Question

Half a swarm of bees went to collect honey from a mustard field. Three fourth of the rest went to a rose garden. The rest ten were still undecided. How many bees were there in all

Answer 1

Therefore, their were 80 bees in all.

Answer 2

There are total of 80 bees in the swarm.

Step-by-step explanation:

Let the total number of bees in the swarm be 'x'.

Now according to question,

Half a swarm of bees went to collect honey from a mustard field.

number of bees went to collect honey from a mustard field = $\frac{x}{2}$

Also Given:

Three fourth of the rest went to a rose garden.

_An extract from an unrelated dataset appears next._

Computed values

r²SCAN+D4 gives BiCa4Te2Br (Cccm, orthorhombic) a CBM effective mass of 0.35 m_0.
r2SCAN meta-GGA predicts that chalcopyrite CuBS2 has a C44 of 87.50 GPa, an isotropic Poisson ratio (VRH) of 0.262, a longitudinal acoustic velocity (polycrystalline average) of 7.245 km/s, a transverse sound velocity v_t of the polycrystalline aggregate of 4.112 km/s and a Debye temperature (elastic) of 564.1 K.
HISS predicts that the (010) surface of Hf3Rh2CuGaAl2 (Amm2) (18.5 Å film) (remark: doubtful: it includes the strain energy of another functional's geometry) has a surface energy σ of 2.42 J m⁻².
SevenNet-l3i5 (machine-learned potential) predicts that neutral antisite Sb on the In sublattice (Sb(In)) (site 2 of 3) in In6As5Sb (C2, monoclinic) (pure-element reservoirs, 36-atom supercell) has a formation enthalpy of 1.22 eV.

number of bees went to rose garden = $\frac{3}{4}(x-\frac{x}2})$

Number of bees undecided = 10

Now we know that;

total number of bees is equal to sum of number of bees went to collect honey from a mustard field and number of bees went to rose garden and Number of bees undecided.

framing in equation form we get;

$\frac{x}{2}+\frac{3}{4}(x-\frac{x}{2})+10 = x\\\\\frac{x}{2}+\frac{3}{4}x-\frac{3}{4}\times \frac{x}{2} =x-10\\\\\frac{x}{2}+\frac{3}{4}x-\frac{3x}{8} =x-10$

Now making the denominator common using LCM we get;

$\frac{x\times4}{2\times4}+\frac{3\times2}{4\times2}x-\frac{3x\times1}{8\times1} =x-10\\\\\frac{4x}{8}+\frac{6x}{8}-\frac{3x}{8} =x-10\\\\\frac{4x+6x-3x}{8} = x-10\\\\7x=8(x-10)\\\\7x= 8x -80\\\\8x-7x=80\\\\x=80$

Hence there are total of 80 bees in the swarm.